Ok, in MySQL we can do this.
mysql> insert ignore into a select * from b;
Query OK, 1 row affected (0.00 sec)
Records: 2 Duplicates: 1 Warnings: 0
But can this be done in Oracle without to much fuss? After a discussion on IRC a guy asked why can't we simply use the merge statement?
Well we can and it is probably a quite good suggestion if you *really* want to ditch those dupe rows.
-- So what do we got?
SQL> select * from a;

A B
---------- ----------
1 2
2 3

SQL> select * from b;

A B
---------- ----------
1 3
3 4

SQL> merge into a using b on (a.a=b.a)
when not matched then insert values (b.a,b.b);

1 row merged.

SQL> select * from a;

A B
---------- ----------
1 2
2 3
3 4

SQL>

-- Let's rollback that and have a look at the exeuction plan.

SQL> rollback;

Rollback complete.

SQL> set autotrace on
SQL> merge into a using b on (a.a=b.a)
when not matched then insert values (b.a,b.b);

1 row merged.


Execution Plan
----------------------------------------------------------
Plan hash value: 1973318225

-----------------------------------------------------------------------------
| Id | Operation | Name | Rows | Bytes | Cost (%CPU)| Time |
-----------------------------------------------------------------------------
| 0 | MERGE STATEMENT | | 2 | 64 | 7 (15)| 00:00:01 |
| 1 | MERGE | A | | | | |
| 2 | VIEW | | | | | |
|* 3 | HASH JOIN OUTER | | 2 | 64 | 7 (15)| 00:00:01 |
| 4 | TABLE ACCESS FULL| B | 2 | 52 | 3 (0)| 00:00:01 |
| 5 | TABLE ACCESS FULL| A | 2 | 12 | 3 (0)| 00:00:01 |
-----------------------------------------------------------------------------

Predicate Information (identified by operation id):
---------------------------------------------------

3 - access("A"."A"(+)="B"."A")

Note
-----
- dynamic sampling used for this statement


Statistics
----------------------------------------------------------
0 recursive calls
5 db block gets
15 consistent gets
0 physical reads
0 redo size
819 bytes sent via SQL*Net to client
778 bytes received via SQL*Net from client
4 SQL*Net roundtrips to/from client
1 sorts (memory)
0 sorts (disk)
1 rows processed

SQL>
Looks ok.

2 comments:

Anonymous said...

Or you could use 10gR2's new dml error logging capabiltiies.

Hampus said...

Yes we could use the dml error logging, it is better general solution.
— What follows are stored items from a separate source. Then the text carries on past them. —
Calculated properties

We ran GGA-PBEsol on CuCo6Ta [P4/mmm, tetragonal] ([001] axis strained by +3%, remaining dimensions unchanged) and found that its mean nearest-neighbour distance is 2.507 Å, its smallest first-neighbour distance of tantalum is 2.530 Å and its largest Ta–ligand distance in the first coordination shell is 2.606 Å.
We ran r2SCAN+rVV10 on CdGeO2 [Cm, monoclinic] and found that its mean nearest-neighbour distance is 1.951 Å and its angle between the a and c axes of the conventional cell is 90.01 degrees.
When AuHgNi10 [C2/m, monoclinic] ([010]–[100] shear strain: +2.25%) is calculated with GGA-PBEsol, the mean nearest-neighbour distance is 2.455 Å, the smallest first-neighbour distance of gold is 2.524 Å and the largest Au–ligand distance in the first coordination shell is 2.602 Å.
We ran r2SCAN+rVV10 on PtSnTiSe6 [Cm, monoclinic] (cell parameters taken from TiSnPtS6) and found that its mean nearest-neighbour distance is 2.508 Å and its ⟨dNN⟩ (Se site, 3-fold coordination) is 2.560 Å.
We ran r²SCAN on HfZrTa2N4 [R3m] (on the lattice of HfZrV2N4) and found that its mean nearest-neighbour distance is 2.158 Å and its ⟨dNN⟩ (Ta site, 6-fold coordination) is 2.147 Å.
We ran r²SCAN on Ga4In3AlAs6Sb2 [Pm, monoclinic] (cell parameters taken from AlIn3Ga4P6Sb2) and found that its mean nearest-neighbour distance is 2.469 Å and its ⟨dNN⟩ (As site, 4-fold coordination) is 2.500 Å.
When Bi2ScBa7O2 [I4/mmm, tetragonal] (cell parameters taken from Ba7GaBi2O2) is calculated with r²SCAN, the mean nearest-neighbour distance is 2.958 Å and the ⟨dNN⟩ (Sc site, 12-fold coordination) is 3.927 Å.
When Ni2AgS4 [P2/m] (-2.4% biaxial strain in the (001) plane, other dimensions held) is calculated with r²SCAN, the mean nearest-neighbour distance is 2.246 Å, the smallest first-neighbour distance of silver is 2.431 Å and the largest Ag–ligand distance in the first coordination shell is 2.515 Å.
When 10H-ZnS ([11-20]–[1-100] shear strain: +1.5%) is calculated with r²SCAN, the mean nearest-neighbour distance is 2.330 Å, the smallest first-neighbour distance of sulfur is 2.329 Å and the largest S–ligand distance in the first coordination shell is 2.339 Å.
When Pt2SiSn [Fdd2] (on the lattice of Pt2GeSn) is calculated with GGA-PBEsol, the mean nearest-neighbour distance is 2.544 Å and the ⟨dNN⟩ (Si site, 6-fold coordination) is 2.553 Å.
When V5MnB8 [C2, monoclinic] (under biaxial strain of -1.5% in the (100) plane, other dimensions fixed) is calculated with GGA-PBEsol, the mean nearest-neighbour distance is 1.915 Å, the smallest first-neighbour distance of boron is 1.704 Å and the largest B–ligand distance in the first coordination shell is 1.741 Å.
When ZnSiN2 [R-3m, rhombohedral] (cell parameters taken from ZnCN2) is calculated with r²SCAN, the mean nearest-neighbour distance is 1.667 Å and the ⟨dNN⟩ (Si site, 2-fold coordination) is 1.546 Å.
When anatase TiO2 [I41/amd, tetragonal] ([001]–[100] shear strain: +1.12%) is calculated with HSE06, the mean nearest-neighbour distance is 1.928 Å, the smallest first-neighbour distance of titanium is 1.928 Å and the largest Ti–ligand distance in the first coordination shell is 1.980 Å.
We ran r²SCAN on HgPb3Se2Te2 [Cmmm] (+2.4% biaxial strain in the (010) plane, other dimensions held) and found that its mean nearest-neighbour distance is 3.087 Å, its smallest first-neighbour distance of tellurium is 3.025 Å and its largest Te–ligand distance in the first coordination shell is 3.294 Å.
We ran r²SCAN on In4Rh2IrBa [R-3m, rhombohedral] (under biaxial strain of +4.5% in the (11-20) plane, other dimensions fixed) and found that its mean nearest-neighbour distance is 2.881 Å, its smallest first-neighbour distance of iridium is 2.786 Å and its largest Ir–ligand distance in the first coordination shell is 2.892 Å.
When TaSeS [P-3m1, trigonal] (cell parameters taken from ZrSeS) is calculated with r2SCAN+D3(BJ), the mean nearest-neighbour distance is 2.583 Å and the ⟨dNN⟩ (Ta site, 6-fold coordination) is 2.594 Å.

However, using error logging with a reject limit would require us to create the err$ table before doing the insert and also maintain it. More the kind of thing we want to do during bulk loads.
The merge version is more a generic solution at the app level (still bad though).

exec DBMS_ERRLOG.CREATE_ERROR_LOG('A');

insert into a
select * from b log errors reject limit unlimited;

SQL> select a,b from err$_a;

A B
----- -----
1 3

A "dont log errors" feature would be good.